Hi --

On Mon, 7 Aug 2006, M. Edward (Ed) Borasky wrote:

> Charles Hoffman wrote:
>> That stuff doesn't bother me, it seems normal for users, enthusiasts,
>> and people interested in one programming language to talk about other
>> programming languages.
> Especially the denizens of the main Ruby mailing list, which includes the 
> founder of the language. We are people who use or want to use Ruby, and we 
> want it to have what it needs from other languages. Matz did a pretty good 
> job of that all by himself. :)
>
>
>> Programmers these days usually have to use
>> multiple languages in their work anyway,
> Well ... my personal opinion is that more than two languages is probably 
> overload. You need one general purpose language and whatever domain-specific 
> language fits what you're doing.
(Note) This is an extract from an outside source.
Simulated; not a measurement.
{"reaction": "ScCl2(NCO) → ScCl2 + NCO", "what": "Loss of NCO from dichloro(isocyanato)scandium as a radical, in the gas", "ligands": {"NCO": "isocyanato"}, "about": "Each species is calculated as one uncharged molecule in vacuum, in its lowest form found, whatever its form in a real solid, liquid or vapour. Molecules are chosen to fill series, and some have never been made.", "series": ["Loss of NCO from MCl2(NCO) as a radical, in the gas", "Loss of X from ScCl2X as a radical, in the gas", "Loss of NCO from Sc(NCO)Z2 as a radical, in the gas"], "method": {"program": "The DFT code, in Gaussian basis sets, with all electrons and scalar relativity (X2C).", "structures": "Shapes, conformers and spins were searched with the learned potential OrbMol-v2. The lowest few of each spin were then relaxed in PBE0-D3(BJ), which also gave the harmonic vibrations. That used x2c-TZVPPall on C and H, and the energies' basis on other atoms.", "energies": "Single points on those structures, each with a search for lower electronic states, in x2c-TZVPPall (quadruple zeta from K on) with added diffuse functions, and with no counterpoise correction. Open shells are unrestricted, and so is a singlet where that lowers it. Each species has the spin that is lowest in ωB97M-V, which is the main method. ωB97M(2) is a double hybrid. Its second-order term can fail badly for a partly filled d shell, above all in the first row.", "CCSD(T)": "On restricted Hartree–Fock orbitals, in x2c-TZVPPall, plus MP2's change on going to x2c-QZVPPall with added diffuse functions. Hf to Hg instead have cc-pwCVTZ-PP and cc-pwCVQZ-PP, with core potentials. The valence is correlated, with any shells just under it, and the rest is frozen. It isn't extrapolated to a complete basis.", "thermal_terms": "An ideal gas at 1 bar, of rigid rotors with PBE0-D3(BJ)'s unscaled harmonic vibrations. The entropy of modes under about 100 cm⁻¹ is damped by Grimme's formula. Only one conformer counts, so entropies and free energies of floppy molecules are rough. All the methods share these terms, and the spin–orbit shift.", "charges_and_bond_orders": "Intrinsic charges and spin populations come from the DFT code's own form of intrinsic atomic orbitals, and bond orders are Wiberg–Mayer indices in similar orbitals.", "spin_orbit_coupling": "Only degenerate radicals' first-order lowering is counted, from their PBE0 orbitals, or for a free atom from the DFT code's built-in PBE atom."}, "check_against_measurements": "This reaction counts as unchecked, as the check had too few cases like it. On 30 measured transition metals' bond enthalpies (nearly all to F, Cl or methyl, and none of them to Zr or Hf), ωB97M-V is off by a mean of 18 kJ/mol (4.8%), and passes the marks that were set beforehand.", "check_of_the_search": "Of 139 random reactions that were searched again, with 2.5 times the effort and other random starts, 0 of 263 species and 2 of 32 saddles came out over 4 kJ/mol lower. The largest fall in a barrier was 41 kJ/mol (13%). The reaction enthalpies moved by a mean of 0.1 kJ/mol (0.04%). That leaves out 1 whose repeat hadn't ended.", "products_less_reactants": {"enthalpy_at_298_K_kJ_per_mol": {"ωB97M-V": 491.2, "PBE0-D3(BJ)": 495.3, "r²SCAN-D4": 496.0, "ωB97M(2)": 504.0, "CCSD(T)": 511.6}, "agreement": "The 5 values agree on its sign. They span 20 kJ/mol, or 4% of ωB97M-V's.", "its_parts_kJ_per_mol": {"ωB97M-V electronic energy": 499.9, "spin–orbit shift": -0.5, "PBE0-D3(BJ) zero-point energy": -9.1, "heating to 298 K": 0.9}, "PBE0-D3(BJ)_entropy_at_298_K_J_per_mol_K": 157, "ωB97M-V_Gibbs_energy_at_1_bar_kJ_per_mol": {"298 K": 445, "500 K": 411, "700 K": 378}, "D3(BJ)_dispersion's_part_of_PBE0's_value_kJ_per_mol": 6.3}, "the_broken_bond_in_PBE0-D3(BJ)": {"ligand": "NCO", "distances_Å": {"Sc–N": 1.963}, "bond_order": 0.79, "relaxed_force_constant_N_per_m": 289, "ligand's_intrinsic_charge_e": -0.48, "ligand's_Bader_charge_e": -0.69, "electronic_energy_to_part_the_unrelaxed_fragments_kJ_per_mol": 507, "their_relaxation_afterwards_kJ_per_mol": {"the rest": -2, "the ligand": -2}}, "ceilings_on_the_rate": {"method": "A rough ceiling, as no path was searched: the equilibrium constant, times the rate at which the two products would rejoin if every collision of hard spheres 5 Å across did so, and at most kT/h. A barrier to rejoining, a change of spin or the need to line up makes the real rate lower, perhaps by powers of ten. It's the forward rate alone, in the high-pressure limit, so a small molecule at a reactor's pressure can be far slower, and a surface far faster. The rates aren't checked against measurements, and an error of 10 kJ/mol changes one 8-fold at 300 °C. The methods share their entropies, whose error can be tenfold too, and isn't in the spread.", "200 °C": {"log10_of_the_rate_per_s": {"ωB97M-V": -36.0, "PBE0-D3(BJ)": -36.5, "r²SCAN-D4": -36.6, "ωB97M(2)": -37.4, "CCSD(T)": -38.3}, "spread_across_methods_in_powers_of_ten": 2.2, "in_ωB97M-V": {"set_by": "the products' parting", "ΔH_kJ_per_mol": 490, "log10_of_the_prefactor_of_exp(−ΔH/RT)_per_s": 18.0}}, "300 °C": {"log10_of_the_rate_per_s": {"ωB97M-V": -26.6, "PBE0-D3(BJ)": -26.9, "r²SCAN-D4": -27.0, "ωB97M(2)": -27.7, "CCSD(T)": -28.4}, "spread_across_methods_in_powers_of_ten": 1.9, "in_ωB97M-V": {"set_by": "the products' parting", "ΔH_kJ_per_mol": 489, "log10_of_the_prefactor_of_exp(−ΔH/RT)_per_s": 18.0}}, "400 °C": {"log10_of_the_rate_per_s": {"ωB97M-V": -19.9, "PBE0-D3(BJ)": -20.2, "r²SCAN-D4": -20.3, "ωB97M(2)": -20.9, "CCSD(T)": -21.5}, "spread_across_methods_in_powers_of_ten": 1.6, "in_ωB97M-V": {"set_by": "the products' parting", "ΔH_kJ_per_mol": 488, "log10_of_the_prefactor_of_exp(−ΔH/RT)_per_s": 18.0}}}, "species": [{"species": "ScCl2(NCO)", "name": "dichloro(isocyanato)scandium", "formula": "CCl2NOSc", "spin": "singlet", "starts_relaxed": {"by the learned potential": 24, "by DFT, until clearly higher": 3}, "in_PBE0-D3(BJ)": {"bonds_to_the_centre": [{"ligand": "Cl", "count": 2, "distances_Å": {"Sc–Cl": 2.277}, "bond_order": 0.92, "relaxed_force_constant_N_per_m": 216, "ligand's_intrinsic_charge_e": -0.45}, {"ligand": "NCO", "count": 1, "distances_Å": {"Sc–N": 1.963}, "bond_order": 0.79, "relaxed_force_constant_N_per_m": 289, "ligand's_intrinsic_charge_e": -0.48}], "angles_degrees": {"Cl–Sc–Cl": [121], "Cl–Sc–N": [119]}, "centre's_charge_e": {"intrinsic": 1.39, "Bader": 2.05}, "dipole_moment_D": 0.43, "highest_filled_level_eV": -8.92, "orbital_gap_eV": 5.82, "zero_point_energy_kJ_per_mol": 41.1, "entropy_at_298_K_J_per_mol_K": 375, "strongest_harmonic_infrared_bands_[cm⁻¹,km/mol]": [[116, 35], [481, 203], [494, 275], [1456, 112], [2336, 2032]], "atoms_Å": "Sc 0.000 0.000 0.000; Cl 0.701 -2.166 -0.012; Cl 1.401 1.693 -0.597; O -4.069 0.912 1.170; C -2.975 0.668 0.856; N -1.843 0.415 0.532"}}, {"species": "ScCl2", "name": "scandium dichloride", "formula": "Cl2Sc", "spin": "doublet", "⟨S²⟩_in_ωB97M-V": 0.751, "starts_relaxed": {"by the learned potential": 8, "by DFT, until clearly higher": 3}, "in_PBE0-D3(BJ)": {"bonds_to_the_centre": [{"ligand": "Cl", "count": 2, "distances_Å": {"Sc–Cl": 2.284}, "bond_order": 0.89, "relaxed_force_constant_N_per_m": 189, "ligand's_intrinsic_charge_e": -0.49}], "angles_degrees": {"Cl–Sc–Cl": [135]}, "centre's_charge_e": {"intrinsic": 0.98, "Bader": 1.46}, "centre's_intrinsic_spin_population": 1.03, "dipole_moment_D": 3.52, "highest_filled_level_eV": -5.46, "orbital_gap_eV": 2.85, "zero_point_energy_kJ_per_mol": 5.2, "entropy_at_298_K_J_per_mol_K": 300, "strongest_harmonic_infrared_bands_[cm⁻¹,km/mol]": [[350, 75], [462, 177]], "atoms_Å": "Sc 0.000 0.000 0.000; Cl 2.242 -0.283 -0.335; Cl -1.872 -0.150 -1.300"}}, {"species": "NCO", "name": "the neutral radical of the isocyanato ligand", "formula": "CNO", "smiles": "[N]=C=O", "spin": "doublet", "⟨S²⟩_in_ωB97M-V": 0.764}], "run_times": ["search over shapes, conformers and spins, with the learned potential OrbMol-v2, 3 runs (3 to 6 atoms): 10 to 31 s each on 4 vCPUs (AMD EPYC).", "PBE0-D3(BJ) relaxations and vibrations, in the DFT code, 3 runs (3 to 6 atoms): 67 to 338 s each on 4 vCPUs (AMD EPYC, Intel Xeon).", "single points in four functionals, with PBE0's charges and bond orders, in the DFT code, 3 runs (3 to 6 atoms): 20 to 111 s each on 4 vCPUs (AMD EPYC).", "CCSD(T) in a triple-zeta basis, and MP2 in a quadruple-zeta one, in the DFT code (6 atoms): 42 s on 8 vCPUs (AMD EPYC).", "CCSD(T) in a triple-zeta basis, and MP2 in a quadruple-zeta one, in the DFT code, 2 runs (3 atoms): 20 to 61 s each on 4 vCPUs (AMD EPYC).", "PBE0-D3(BJ) single points of the two unrelaxed fragments, in the DFT code (3 atoms): 9 s on 4 vCPUs (AMD EPYC)."]}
their measured mean size, and 94% of the 490 of a power of ten or more had the right sign. Within one oxidation state, the 929 changes were off by 153% of their measured mean size, and 94% of the 481 of a power of ten or more had the right sign. The check of ωB97M-V, whose marks were 2 powers of ten, 50% and 85%, was missed. For the 203 with a ligand that we class, like this one, as binding by one donor, the mean error was +7.0, with a standard deviation of 5.2. For the 36 with this case's charges, the mean error was +9.5, with a standard deviation of 2.7. For the 13 with this ion, the mean error was +6.5, with a standard deviation of 7.4. For the 14 with this ligand, the mean error was +8.8, with a standard deviation of 2.9.", "log₁₀ K of binding": {"ωB97M-V": 9.4, "PBE0-D3(BJ)": 10.2, "r²SCAN-D4": 10.8, "LC-ωPBE-D3(BJ)": 9.5, "CCSD(T)": 10.3}, "agreement": "The 5 methods agree in sign, and span 1.4, or 15% of ωB97M-V's value. They share the structures and the model of the water, whose errors aren't in that spread.", "in_another_continuum": {"ωB97M-V in C-PCM": 15.3}}], "free_energy's_parts_kJ_per_mol": {"ωB97M-V energy in a vacuum": -1595.8, "ωB97M-V SMD solvation": 1516.7, "B3LYP-D4 nuclear motion, with spin and symmetry": 25.4, "total with no outer waters": -53.7, "ωB97M-V change to the model with outer waters": 34.8, "total with 12 outer waters": -18.9}, "species": [{"species": "[Zn(H₂O)₆]²⁺", "spin": "singlet", "coordination_number": 6, "shape": "octahedral", "bonds_to_the_centre": [{"donor": "H₂O", "B3LYP-D4_lengths_Å": [2.12, 2.12, 2.121, 2.125, 2.128, 2.128], "ωB97M-V_bond_orders": [0.11, 0.11, 0.11, 0.11, 0.11, 0.11]}], "ωB97M-V_charges_e": {"Zn": 1.58, "H₂O, on average": 0.07}, "most_positive_proton": {"on": "O", "ωB97M-V_charge_e": 0.436, "B3LYP-D4_bond_length_Å": 0.971}, "ωB97M-V_levels_eV": {"highest filled": -12.048, "lowest empty": 0.319}, "ωB97M-V_dipole_D": 6.14, "ωB97M-V_SMD_solvation_energy_kJ_per_mol": -912.2, "CCSD_T1_diagnostic": 0.0096, "B3LYP-D4_zero_point_energy_kJ_per_mol": 382.4, "B3LYP-D4_symmetric_stretch_of_the_bonds_to_the_centre_cm⁻¹": 347, "symmetry_number": 24, "searched": {"relaxations by the learned potential": 264, "constitutions ranked by DFT": 9, "forms that DFT began to relax": 6}, "other_forms": [{"form": "[Zn(H₂O)₅]²⁺", "spin": "singlet", "shape": "trigonal bipyramidal", "donors": {"H₂O": 5}, "free_energy_above_it_with_no_outer_waters_kJ_per_mol": {"ωB97M-V": 15.4, "PBE0-D3(BJ)": 12.4, "r²SCAN-D4": 18.5, "LC-ωPBE-D3(BJ)": 10.0}}], "its_clusters_with_outer_waters":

More than that and you start losing time 
> context switching and spending time looking up things like "how do I parse a 
> date/time string to a date/time object in Ruby when I know how to do it in 
> R?" :)
>
>> I've also noticed that Rubyists seem have a high tendency (at least
>> higher than Javaists and others, I think) to be programming-language
>> geeks, the kind of folks who like to learn about the general concepts of
>> programming languages, learn lots of different ones, and compare them.
>> 
> That may be because of Ruby's youth relative to other general-purpose 
> languages. I remember the same phenomenon when Java was a young language.

I think Ruby is slightly older than Java, isn't it? :-)

> I'm personally a language geek and have been since ... well, let's
> just say that the first code I wrote in my life was for a machine
> built from vacuum tubes that had only an assembler. :)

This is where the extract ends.